§ **TEXT FOR ANALYSIS**
□ □ □ □

Para el siguiente texto:

  1. Calcule cuántas palabras únicas tiene el texto.

  2. Calcule cuántas frases tiene el texto.

  3. ¿Cúales son las diez palabras más frecuentes?

  4. ¿Cuantas palabras terminan en ing?

[28]:
texto = """
Analytics is the discovery, interpretation, and communication of meaningful patterns
in data. Especially valuable in areas rich with recorded information, analytics relies
on the simultaneous application of statistics, computer programming and operations research
to quantify performance.

Organizations may apply analytics to business data to describe, predict, and improve business
performance. Specifically, areas within analytics include predictive analytics, prescriptive
analytics, enterprise decision management, descriptive analytics, cognitive analytics, Big
Data Analytics, retail analytics, store assortment and stock-keeping unit optimization,
marketing optimization and marketing mix modeling, web analytics, call analytics, speech
analytics, sales force sizing and optimization, price and promotion modeling, predictive
science, credit risk analysis, and fraud analytics. Since analytics can require extensive
computation (see big data), the algorithms and software used for analytics harness the most
current methods in computer science, statistics, and mathematics.

□ □ □ □

§ **TO DO**
According to the text on analytics above, which three fields are applied simultaneously to quantify performance?

§ **GIVEN MATERIAL**
□ □ □ □

Calculated properties

When NaLaAg2Cl6 (R3) (at 6 GPa) is calculated with HSE06 (remark: doubtful), the direction-averaged hole mass mh (harmonic mean) is 1.304 m_0. When half-Heusler TiCoAs (F-43m) is calculated with GGA-PBEsol (remark: doubtful), the direction-averaged hole mass mh (harmonic mean) is 1.349 m_0. When Pb2B2SiO7 (P-421m) (on the lattice of Ca2B2SiO7) is calculated with SCAN, the direction-averaged hole mass mh (harmonic mean) is 6.845 m_0. We ran mTASK on ThSeF2 (Pmmn) and found that its direction-averaged hole mass mh (harmonic mean) is 0.516 m_0. When MgAgAs-type TiPtGe is calculated with GGA-PBEsol, the direction-averaged hole mass mh (harmonic mean) is 0.656 m_0. We ran r2SCAN+D3(BJ) on HgI (I4/mmm) and found that its direction-averaged hole mass mh (harmonic mean) is 0.581 m_0. When SnH3BrClF (Pnma) is calculated with r2SCAN+D3(BJ), the direction-averaged hole mass mh (harmonic mean) is 3.076 m_0. When Ca2PdH4 (I4/mmm) is calculated with SOGGA11, the direction-averaged hole mass mh (harmonic mean) is 0.960 m_0, the modulus of rigidity (Hill average) is 29.49 GPa, the polycrystalline Young's modulus (Hill) is 71.35 GPa, the elastic stiffness c11 is 86.75 GPa and the elastic stiffness c12 is 12.21 GPa. When BiFe2F9 (P321) is calculated with r²SCAN (remark: not the ground state), the direction-averaged hole mass mh (harmonic mean) is 1.289 m_0 and the maximum local spin moment is 4.297 Bohr magnetons. When Sn3PtS7Te (R3m) (+3% strain along the [0001] axis, no transverse cell relaxation) is calculated with GGA-PBEsol, the direction-averaged hole mass mh (harmonic mean) is 0.872 m_0, the strain energy is 6.566 meV per atom and the axial stress under uniaxial loading (tensile positive) is 2.966 GPa. We ran vdW-DF-cx on CaGeTe2 (P4/mmm) (remark: doubtful) and found that its direction-averaged hole mass mh (harmonic mean) is 0.124 m_0. When SnCl2F (I4/mmm) is calculated with GGA-PBEsol (remark: doubtful), the direction-averaged hole mass mh (harmonic mean) is 0.491 m_0. When Ca3Sc3Ge2TaO14 (P321) (on the lattice of Ca3Sc3Si2TaO14) is calculated with r²SCAN, the direction-averaged hole mass mh (harmonic mean) is 1.981 m_0. In experiments on PbS (Fm-3m), the hole mass is 0.1 m_e (approximate). We ran r2SCAN+rVV10 on PbS (Cmcm) and found that its direction-averaged hole mass mh (harmonic mean) is 0.226 m_0. When Cd2HfZrN4 (P2/m) is calculated with GGA-PBEsol (remark: doubtful), the direction-averaged hole mass mh (harmonic mean) is 0.595 m_0. When Sc2GeO4 (Fd-3m) is calculated with r²SCAN, the direction-averaged hole mass mh (harmonic mean) is 1.178 m_0. When C2H4Sb4 (Cc) is calculated with MS-B86bl (remark: doubtful), the direction-averaged hole mass mh (harmonic mean) is 0.734 m_0. When NaCuCdS2 (P3m1) (pressurized to 6 GPa) is calculated with GGA-PBEsol (remark: doubtful), the direction-averaged hole mass mh (harmonic mean) is 0.289 m_0. When SbS2 (C2/m) ((001) in-plane biaxial strain of -3%) is calculated with rev-vdW-DF2, the direction-averaged hole mass mh (harmonic mean) is 0.357 m_0, the strain energy is 13.18 meV per atom and the average in-plane stress (σxx + σyy)/2 (tensile > 0) is -2.941 GPa. When C10H10Cl2N2Pd (C2/m) is calculated with rVV10 (remark: doubtful), the direction-averaged hole mass mh (harmonic mean) is 4.598 m_0. Experimentally, Bi2O2Se (I4/mmm) has a hole mass of 2.41 m_e (single crystal, longitudinal, ARPES). We ran LDA on Bi2O2Se (I4/mmm) and found that its direction-averaged hole mass mh (harmonic mean) is 0.465 m_0. When Se2S (P1) ((001) in-plane biaxial strain of -3.6%) is calculated with rev-vdW-DF2, the direction-averaged hole mass mh (harmonic mean) is 0.585 m_0, the strain energy is 5.373 meV per atom and the average in-plane stress (σxx + σyy)/2 (tensile > 0) is -0.868 GPa. When Au2Al2S3Te (C2) is calculated with PBEsol+D3(BJ), the direction-averaged hole mass mh (harmonic mean) is 0.566 m_0. We ran SOGGA on RbInI4O12 (C2) (remark: doubtful) and found that its direction-averaged hole mass mh (harmonic mean) is 3.655 m_0. We ran GGA-PBEsol on Cu2PbGeS2Se2 (C2) (remark: doubtful: it relaxed to a cell whose proportions differ from the given one's by over 8%) and found that its direction-averaged hole mass mh (harmonic mean) is 0.836 m_0. We ran GGA-PBEsol on CsHI2 (I4/mcm) and found that its direction-averaged hole mass mh (harmonic mean) is 0.821 m_0, its modulus of rigidity (Hill average) is 4.33 GPa, its polycrystalline Young's modulus (Hill) is 11.22 GPa, its elastic stiffness c11 is 15.27 GPa and its elastic stiffness c12 is 8.21 GPa. We ran rev-vdW-DF2 on Cd3Hg5O8 (P1) (at 2 GPa) (remark: doubtful) and found that its direction-averaged hole mass mh (harmonic mean) is 1.252 m_0. When C4Cl4S3 (P-1) (pressurized to 4.5 GPa) is calculated with rVV10, the direction-averaged hole mass mh (harmonic mean) is 3.323 m_0. In experiments on unstrained SiC (phase not stated), the hole mass is 1 m_e (mean value). When 15R-SiC (R3m) (+1.6% uniaxial strain along [1-100], other dimensions held) is calculated with GGA-PBEsol, the direction-averaged hole mass mh (harmonic mean) is 0.581 m_0, the strain energy is 3.970 meV per atom and the axial stress under uniaxial loading (tensile positive) is 7.684 GPa. We ran TASK on RaSrO4 (C2/m) (at 12 GPa) (remark: doubtful) and found that its direction-averaged hole mass mh (harmonic mean) is 2.797 m_0. When NaB6C (Amm2) (+3% biaxial strain in the (001) plane) is calculated with r²SCAN (remark: doubtful), the direction-averaged hole mass mh (harmonic mean) is 0.564 m_0. When CsNa2TaSe3O (Cm) is calculated with mTASK, the direction-averaged hole mass mh (harmonic mean) is 1.553 m_0.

□ □ □ □

§ **ANSWER BELOW**
Statistics, computer programming and operations research are applied simultaneously.